When working with survey data that uses probability weights, it is important to be mindful of the fact that traditional likelihood-based tests and fit statistics may not be valid. This is because probability weights can introduce a level of complexity into the data that can affect the assumptions underlying these methods.
There are alternative methods that can be used to compare models in the context of weighted MLE:
Design-based methods: These methods take into account the survey design and account for the complex sampling structure. For example, you can use the Rao-Scott chi-squared test, which is a modified version of the chi-squared test that is appropriate for survey data.
Bootstrap methods: Bootstrap methods are a family of non-parametric resampling techniques that can be used to make inferences about a population from a sample. You can use bootstrapping to estimate standard errors, confidence intervals, and p-values for model parameters and test statistics.
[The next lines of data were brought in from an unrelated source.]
formula & symmetry & system & functional & remark & result & observed \\
\hline
Ba3Sc2Bi4 & C2/m & - & DFT (r2SCAN) & - & shortest Sc–X distance (X in the first shell) 2.803 angstrom; longest Sc–neighbour distance in the first coordination sphere 3.013 angstrom & - \\
cesium nickel oxide (CsNiO$_2$) & Cmcm & spins alternating (110) planes & DFT (PBEsol) & - & maximum spin magnetic moment on a single atom 0.604 μ_B; E − E(FM start) -1.78 meV per Ni atom & - \\
LiFeI4 & P2/m & spins alternating (100) planes & vdW-DF-cx & doubtful: a label or description may not fit the structure that was computed & maximum spin magnetic moment on a single atom 3.465 μ_B & - \\
ordered Mo$_{2.5}$W$_{0.5}$Ru$_2$ & P4/mmm & - & DFT (r2SCAN) & - & DOS near E$_F$ (about ±0.2 eV) 1.222 states/eV per atom & - \\
Mn$_2$FeRh$_2$CoAl$_2$ & P-4m2 & - & PBEsol+DMFT & - & maximum long-time d-shell magnetic moment in the paramagnetic phase 3.367 μ_B; maximum short-time (τ = 0) d-shell moment 3.572 μ_B & - \\
C$_4$N$_5$Se$_3$ & P-1 & +1% biaxial strain in the (001) plane & r2SCAN+D3(BJ) & - & longest C–neighbour distance in the first coordination sphere 1.463 angstrom; out-of-plane strain ε$_⊥$ for the (001) orientation -0.729 % & - \\
SiGe & P-4m2 & +1% biaxial strain in the (100) plane & DFT (PBEsol) & - & median ħω of optical transitions 3.420 eV; strain-induced change in total energy 2.416 meV/atom; avg. in-plane stress (+ = tension) 1.796 GPa & - \\
LaCo2GeSb & P4/nmm & - & DFT (r2SCAN) & - & volume per atom 18.5 Å3/atom & - \\
Ba$_3$Ga$_3$Si$_2$SbO$_{14}$ & P321 & - & revTPSS & doubtful: it includes the strain energy of another functional's geometry & E$_f$ -2.50 eV per atom & - \\
1T-TiSe2 & P-3m1 & +1.5% uniaxial strain along [11-20], other dimensions held & r2SCAN+D3(BJ) & - & DOS near E$_F$ (about ±0.2 eV) 0.211 states/eV per atom; ⟨v$_F$⟩ 3.014 10⁵ m/s; strain-induced change in total energy 1.609 meV/atom; uniaxial stress (tension positive) 1.790 GPa & - \\
ordered Nb$_{0.5}$Ta$_{0.5}$SSe & C2/m & - & DFT-LDA & doubtful: it includes the strain energy of another functional's geometry & E$_f$ -1.05 eV per atom & - \\
tin titanium oxide (SnTiO$_3$) & I4/m & - & SevenNet-0 (machine-learned potential) & without LO-TO splitting & highest optical phonon frequency at Γ 773 cm-1 & SnTiO3 (R-3): highest zone-centre phonon = 706 cm⁻¹ (powder, 300 K, Raman) \\
ordered Ba$_{0.5}$Sr$_{0.5}$S$_{0.5}$Te$_{0.5}$ & R3m & - & r2SCAN+rVV10 & - & hole eff. mass (directional harmonic avg.) 0.501 m_0 & - \\
zirconium nickel gallium antimonide (Zr$_2$Ni$_4$GaSb) & P-3m1 & +2% uniaxial strain along [1-100], other dimensions held & hybrid DFT (HSE06) & - & DOS near E$_F$ (about ±0.2 eV) 0.419 states/eV per atom; strain-induced change in total energy 4.901 meV/atom; uniaxial stress (tension positive) 5.109 GPa & - \\
zirconium titanium carbide (ZrTi$_2$C$_3$) & Immm & +1.2% shear strain between [100] and [001] & PET-OMAD-S (machine-learned potential) & - & strain-induced change in total energy 0.935 meV/atom; shear stress component 2.286 GPa & - \\
PdNi3Si2 & P-6m2 & - & PET-OMat-S (machine-learned potential) & - & c$_{11}$ 223.5 GPa; c$_{12}$ 288.5 GPa; c$_{13}$ 115.3 GPa; c$_{33}$ 262.3 GPa; c$_{44}$ 34.47 GPa & - \\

Weighted least squares: One of the alternative is to use weighted least squares instead of Maximum likelihood. It's often used when data has heteroskedasticity or when data is correlated.
Comparison of predicted probabilities: Another alternative is to compare the predicted probabilities from different models to evaluate their performance. A common method is to calculate the average absolute difference in predicted probabilities, which is a measure of the average absolute difference between the predicted probabilities of the two models.
Information criterion: There are alternative information criterion such as “Weighted Akaike information criterion (AIC)” or “Weighted Bayesian information criterion (BIC)” that take into account the complex sampling structure of survey data by incorporating the weights into the formula.
It's important to note that no single method will be the best choice for all cases, and the choice of method will depend on the specifics of your data and research question.